Section 7 of the National Labor Relations Act (“NLRA”) protects employees who engage in concerted activity. Since the Atlantic Steel case in 1979, the National Labor Relations Board (“NLRB” or the “Board”) has applied a four-part test to determine whether that protection extends to offensive language, often times finding offensive speech to be protected on the basis that Section 7 permits a wide range of oral and written communication in order to promote the open debate between labor and management in the collective bargaining process. Atlantic Steel Co., 245 NLRB 814. For example, during the Obama administration, the Board protected speech by employees who had engaged in profanity-laced outbursts during a meeting with a supervisor (Plaza Auto Center, 360 NLRB No. 117 (2014)), posted on Facebook a profane attack against a supervisor (Pier Sixty, LLC, 362 NLRB No. 505, enforced 855 F.3d 115 (2d Cir. 2017), and directed racist insults at replacement workers during a strike. Cooper Tire, 363 NLRB No. 194 (2016), enforced 866 F.3d 885 (8th Cir. 2017).

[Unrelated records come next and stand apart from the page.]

hydroxylated m-HfO2(-111) with terminal and bridging OH coverages of 2.3 and 2.3 nm⁻², surface Hf atom (bonded to 5 O, and to O of the adsorbate; 1.5 Å below the adsorbate-free surface's top heavy atom) beside intact adsorbed MeCHO, coverage 0.76 per nm² by r²SCAN on r²SCAN+rVV10 geometries (remark: a bond of the surface opens) → initial-state Bader charge of Hf (no core hole) 2.67 e, q_Bader(Hf) with the core hole (hole charge included) 2.83 e
removal of one chlorine atom from an isolated B(SiCl3)Cl2 molecule to leave B(SiCl3)Cl by PBE0-D3(BJ)//ωB97X-D3(BJ) (remark: not checked against measurements) → BDE(0 K) 5.02 eV
amorphous multicomponent oxide with In, Ga and Zn cations in a mole ratio of 1:4:1, O atom (bonded to 2 Ga and 1 Zn; 3.32 Å from the defect) at an O vacancy (charge 0; the missing O was bonded to 3 Ga; nearest metals Ga at 1.5 Å, Ga at 1.7 Å, Ga at 2.3 Å, Ga at 3.1 Å and Zn at 3.1 Å) by r²SCAN (remark: such values missed their lab check; a learned potential made the glass) → NQCC C_Q for ¹⁷O 5.48 MHz, quadrupolar asymmetry parameter η_Q 0.66
gaseous SiF2(SMe), name: difluoro(methanethiolato)silicon by CCSD(T)//ωB97X-D3(BJ) (remark: not checked against measurements) → ionisation energy (vertical) 8.75 eV, adiabatic ionization energy (AIE) 7.51 eV, EA_v 1.41 eV, adiabatic electron affinity (AEA) 2.24 eV, E(neutral) − E(anion) at the anion's equilibrium geometry 2.99 eV
bare Ru(0001) vs. amorphous Si3N4, NH2 and NH densities 4.3 and 4.3 nm⁻², initial uptake of bis(ethylcyclopentadienyl)ruthenium after the inhibitor methoxytrimethylsilane (100 Pa; a layer with a one-molecule gap in each cell wherever it stays), precursor at 10 Pa by transition-state theory on optB88-vdW//r²SCAN+rVV10 (no better than guessing on published processes) (remark: r2SCAN+rVV10 missed its lab check on sticking probabilities; first steps on ideal surfaces, not a film's selectivity; one patch of a glass that a learned potential made; the slab has a lower form; this approach missed its lab check on selectivity; uptake on Ru(0001) is rough; uptake on Si3N4 is rough) → log10 of the ratio of the uptake rate on Ru(0001) to that on Si3N4 at 150 °C 17.4, log10 of the ratio of the uptake rate on Ru(0001) to that on Si3N4 at 250 °C 14.1, log10 of the ratio of the uptake rate on Ru(0001) to that on Si3N4 at 350 °C 11.8
gas-phase silylation Ru(acac)2(CO)2 + SiH4 → Ru(SiH3)(acac)(CO)2 + Hacac, Hacac: acetylacetone (enol), acac: acetylacetonate by ωB97M-V//ωB97X-D3(BJ) → κ_Eck at 100 °C for the highest-lying TS 1.7, κ_Eck at 200 °C for the highest-lying TS 1.4, κ_Eck at 300 °C for the highest-lying TS 1.2, κ_Eck at 400 °C for the highest-lying TS 1.2
surface reaction Al(N(CH3)2)2(ads) + RuCl2(CO)3(ads) → Al(N(CH3)2)2Cl(ads) + RuCl(CO)3(ads) on Al-terminated RuAl(100) by rev-vdW-DF2 (remark: this method puts whole depositions too far uphill) → reaction energy with each species adsorbed separately -1.32 eV
C at the coincidence interface of Rh(111) with N-terminated WC-type TaN(0001), most stable site, one solute atom per 1.00 nm², matched at 16:13 surface cells, rotated by 13.9°, TaN strained by 1.5% and 1.5% by r²SCAN (remark: an idealized interface, with no sites tried inside the TaN) → closest C-Rh separation at the solute atom 1.96 Å, Bader partial charge of the C impurity atom -0.52 e, V_Voronoi of the C solute 10.5 Å³
tetragonal Al3Nb (I4/mmm, No. 139), randomly located aluminum vacancy defects (V_Al), D022 structure, 3.1 per 100 lattice sites, or 4% of the Al sites by r²SCAN on PBEsol geometries → estimated relative weight of Al states in the Fermi-level PDOS 5 %, estimated relative weight of Nb states in the Fermi-level PDOS 95 %
bare W(110) surface, trichloro(cyclopentadienyl)hafnium adsorbed on a full inhibitor layer of butanethiol (bound by BuSH → C4H9* + S* + ½ H2; 2.7 per nm²), 1.48 nm² cell by transition-state theory on r²SCAN+rVV10 (remark: not checked against measurements; with estimated vibrations) → Arrhenius activation energy of molecular desorption at 250 °C 0.66 eV, log10 of the pre-exponential factor for molecular desorption in s⁻¹ at 250 °C 17.8, log10 of the first-order rate constant for molecular desorption in s⁻¹ at 150 °C 9.9, log10 of the first-order rate constant for molecular desorption in s⁻¹ at 250 °C 11.4, log10 of the first-order rate constant for molecular desorption in s⁻¹ at 350 °C 12.4
non-crystalline InGaZnO4, In atom (with a share of the trapped electrons; neighbours O at 2.06, 2.22, 2.23, 2.29 and 2.53 Å; nearest metal In at 2.82 Å; 2.01 Å from the defect) at an O vacancy (charge 0; the missing O was bonded to 3 In and 1 Ga; nearest metals In at 1.9 Å, In at 2.0 Å, In at 2.5 Å, Ga at 2.5 Å and Ga at 2.9 Å) by r²SCAN (remark: such values missed their lab check, which had only other elements; a learned potential made the glass) → ¹¹⁵In quadrupolar coupling constant C_Q 160 MHz, quadrupolar asymmetry parameter η_Q 0.86
amorphous multicomponent oxide with In, Ga and Zn cations in a mole ratio of 3:1:2, Ga atom (bonded to 4 O; 2.37 Å from the defect) at interstitial H (charge -1; as H on metal; nearest metals Zn at 1.7 Å, In at 1.9 Å, Ga at 2.4 Å, Zn at 3.2 Å and In at 3.3 Å) by LAK on r²SCAN geometries (remark: such values missed their lab check; a learned potential made the glass; usually not the lowest form at this charge) → quadrupole interaction constant C_Q of the ⁷¹Ga nucleus -17.4 MHz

The problem with protecting offensive speech under Section 7 of the NLRA is that sometimes that same speech may violate the protections afforded to other employees under the civil rights laws, which protect employees from being subjected to a hostile work environment and severe and pervasive racist, sexist and other rude comments regarding protected classifications. Thus, there may be a conflict and an employer may be caught in a Catch-22 when it terminates an employee for creating a hostile work environment and the employee files an unfair labor practice charge under the NLRA and is reinstated by the NLRB.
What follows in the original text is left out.